WHAT IS REQUIRED: Examine the material below. Gather every line in which the string "mean" appears.

★ ★ ★ ★

Calculated properties

1. hexagonal Ga2AlN3 in P63mc, #186: PET-OMAD-S (machine-learned potential) cell volume per atom 11.1 Å3/atom
2. tetragonal Ba2CoSi2O7, AFM, alternating (100) planes: DFT (PBE) (remark: doubtful: it includes the strain energy of another functional's geometry) E − E(FM start) -9.76 meV per Co atom
3. Al2SeS in R3m: PBE+D3(BJ) cell volume per atom 22.9 Å3/atom
4. tetragonal PtCu2 in I4/mmm, #139: DFT (PBEsol) ΔHf -0.10 eV per atom
5. rhombohedral ordered Sc0.5Ga0.5N in R-3m, #166: AM05 cell volume per atom 10.4 Å3/atom
6. monoclinic Na2LaYO4 in C2/m, #12, -3% uniaxial deformation along [100], cell otherwise fixed: DFT (PBEsol) effective mass of electrons 0.46 m₀
7. monoclinic ordered In1.5Al0.5BP3 in Cm, #8, pressure: 2.5 GPa: MACE-MPA-0 (machine-learned potential) cell volume per atom 19.4 Å3/atom
8. hexagonal FeCoSn2 in P6/mmm, #191: r²SCAN+rVV10 electronic DOS in a window of about ±0.4 eV centered on the Fermi energy 0.708 states/eV per atom, spin polarisation of the electronic states near the Fermi level -27.46 %, largest atomic spin magnetic moment 2.550 μB
9. orthorhombic TiGeO4 in Cmmm, #65, (100) biaxial strain, ε = -2%: PET-MAD-S 1.6 (machine-learned potential) cell volume per atom 9.6 Å3/atom
10. trigonal ordered PbZnSe0.5S0.5Te in P3m1, #156: DFT (PBEsol) D_calc 5.898 g/cm³, mean distance to the closest neighbouring atom 2.572 angstrom, unit-cell edge length a 4.328 angstrom, c-axis length 15.82 angstrom, average of the 4 shortest interatomic distances from the Pb site 2.952 angstrom
11. tetragonal MnFePtNi9 in P4mm, #99, (110) biaxial strain, ε = -2%: DFT (PBE) magnetization M 1.00 μB/atom
12. tetragonal SrFe2ZrO6 in P4/mmm, #123, pressure: 12 GPa: DFT (PBEsol) cell volume per atom 9.7 Å3/atom
13. ordered AsSeBr0.25Cl0.25I0.5, 2D form: DFT (PBE) E_vac − E_VBM 5.31 eV
14. ScIn4Al3N8 in Pm: DFT (LDA) theoretical min. direct gap 1.060 eV
15. shandite-type Co3Sn2S2, FM spin arrangement: LDA+U largest atomic spin magnetic moment 1.055 μB; vs experimental value: Co3Sn2S2 (rhombohedral shandite, R-3m): ordered moment = 0.3 μB (for Co, earlier transport measurements as cited)
16. monoclinic Ag2YPS4 in C2/m, #12, fixed Ag2BiPS4 cell: DFT (PBEsol) mean distance to the closest neighbouring atom 2.582 angstrom, average of the 6 shortest interatomic distances from the Y site 2.717 angstrom
17. rhombohedral EuSrSeTe in R3m, #160, -1.5% [0001] uniaxial strain: DFT (PBE) average transverse strain 0.454 %
18. orthorhombic ordered HgS0.125Te0.875 in Pmmm, #47: PET-OMat-S (machine-learned potential) lowest optical-branch frequency at the BZ center (negative for an imaginary mode) -77.42 cm⁻¹
19. Hf2VN3 in Immm, no spin: DFT (PBE) electronic DOS in a window of about ±0.4 eV centered on the Fermi energy 0.521 states/eV per atom
20. rhombohedral Ta3W2C5 in R-3m, #166, pressure: 2 GPa: r²SCAN+rVV10 (remark: doubtful) electronic DOS in a window of about ±0.2 eV centered on the Fermi energy 0.312 states/eV per atom
21. TaNb4 in Fmmm, on the lattice of TaMo4: DFT (PBEsol) theoretical energy gap 0.00 eV
22. La5Pb3 in P63/mcm: PET-OMAD-S (machine-learned potential) (remark: doubtful: it relaxed to a cell whose proportions differ from the given one's by over 8%) ΔHf -0.53 eV per atom; vs experimental value: formation enthalpy = -577 kJ/mol (300 K, direct isoperibol calorimetry)
23. In3Se2S, 2D form: PBE0@PBE theoretical min. direct gap 3.054 eV
24. Nb3TaO8 in Cmmm, on the lattice of Nb3VO8: optB88-vdW electronic DOS in a window of about ±0.4 eV centered on the Fermi energy 0.402 states/eV per atom
25. hexagonal HfMoN2 in P-6m2, #187: DFT (PBEsol) ΔHf -1.05 eV per atom
26. ZrAsBr, sheet: PBE0@PBE (remark: doubtful) E_vac − E_VBM 5.77 eV
27. Sc2ZnSnO6 in P-6m2: MACE-MPA-0+D3(BJ) (machine-learned potential) lowest optical-branch frequency at the BZ center (negative for an imaginary mode) -41.16 cm⁻¹
28. orthorhombic K2PO3F in Pnma, #62, -1.2% [100] uniaxial strain: DFT (r2SCAN) effective mass of electrons 0.53 m₀
29. hexagonal Ag3Ni2In in P-6m2, #187, (0001) biaxial strain, ε = -1%: DFT (r2SCAN) unit-cell edge length a 2.871 angstrom, c-axis length 13.11 angstrom, D_calc 9.866 g/cm³, mean distance to the closest neighbouring atom 2.689 angstrom, shortest In–neighbor distance in the first coordination shell 2.634 angstrom, longest In–neighbour distance in the first coordination sphere 2.871 angstrom
30. Ca2ZrTaO6 in P4/mmm: DFT (r2SCAN) ΔHf -3.23 eV per atom
31. monoclinic ordered Mg0.5Zn0.5SiN2 in Pc, #7: DFT (PBEsol) shortest N–neighbor distance in the first coordination shell 1.742 angstrom, longest N–neighbour distance in the first coordination sphere 1.771 angstrom
32. monoclinic Ga5ScN6 in Cm, #8: DFT (PBEsol) D_calc 5.588 g/cm³, mean distance to the closest neighbouring atom 1.953 angstrom, unit-cell edge length a 11.85 angstrom, cell length b 3.231 angstrom, c-axis length 7.664 angstrom, β angle of the conventional unit cell 104.7 deg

★ ★ ★ ★

RESPONSE TO THIS TASK:
10. trigonal ordered PbZnSe0.5S0.5Te in P3m1, #156: DFT (PBEsol) D_calc 5.898 g/cm³, mean distance to the closest neighbouring atom 2.572 angstrom, unit-cell edge length a 4.328 angstrom, c-axis length 15.82 angstrom, average of the 4 shortest interatomic distances from the Pb site 2.952 angstrom
16. monoclinic Ag2YPS4 in C2/m, #12, fixed Ag2BiPS4 cell: DFT (PBEsol) mean distance to the closest neighbouring atom 2.582 angstrom, average of the 6 shortest interatomic distances from the Y site 2.717 angstrom
29. hexagonal Ag3Ni2In in P-6m2, #187, (0001) biaxial strain, ε = -1%: DFT (r2SCAN) unit-cell edge length a 2.871 angstrom, c-axis length 13.11 angstrom, D_calc 9.866 g/cm³, mean distance to the closest neighbouring atom 2.689 angstrom, shortest In–neighbor distance in the first coordination shell 2.634 angstrom, longest In–neighbour distance in the first coordination sphere 2.871 angstrom
32. monoclinic Ga5ScN6 in Cm, #8: DFT (PBEsol) D_calc 5.588 g/cm³, mean distance to the closest neighbouring atom 1.953 angstrom, unit-cell edge length a 11.85 angstrom, cell length b 3.231 angstrom, c-axis length 7.664 angstrom, β angle of the conventional unit cell 104.7 deg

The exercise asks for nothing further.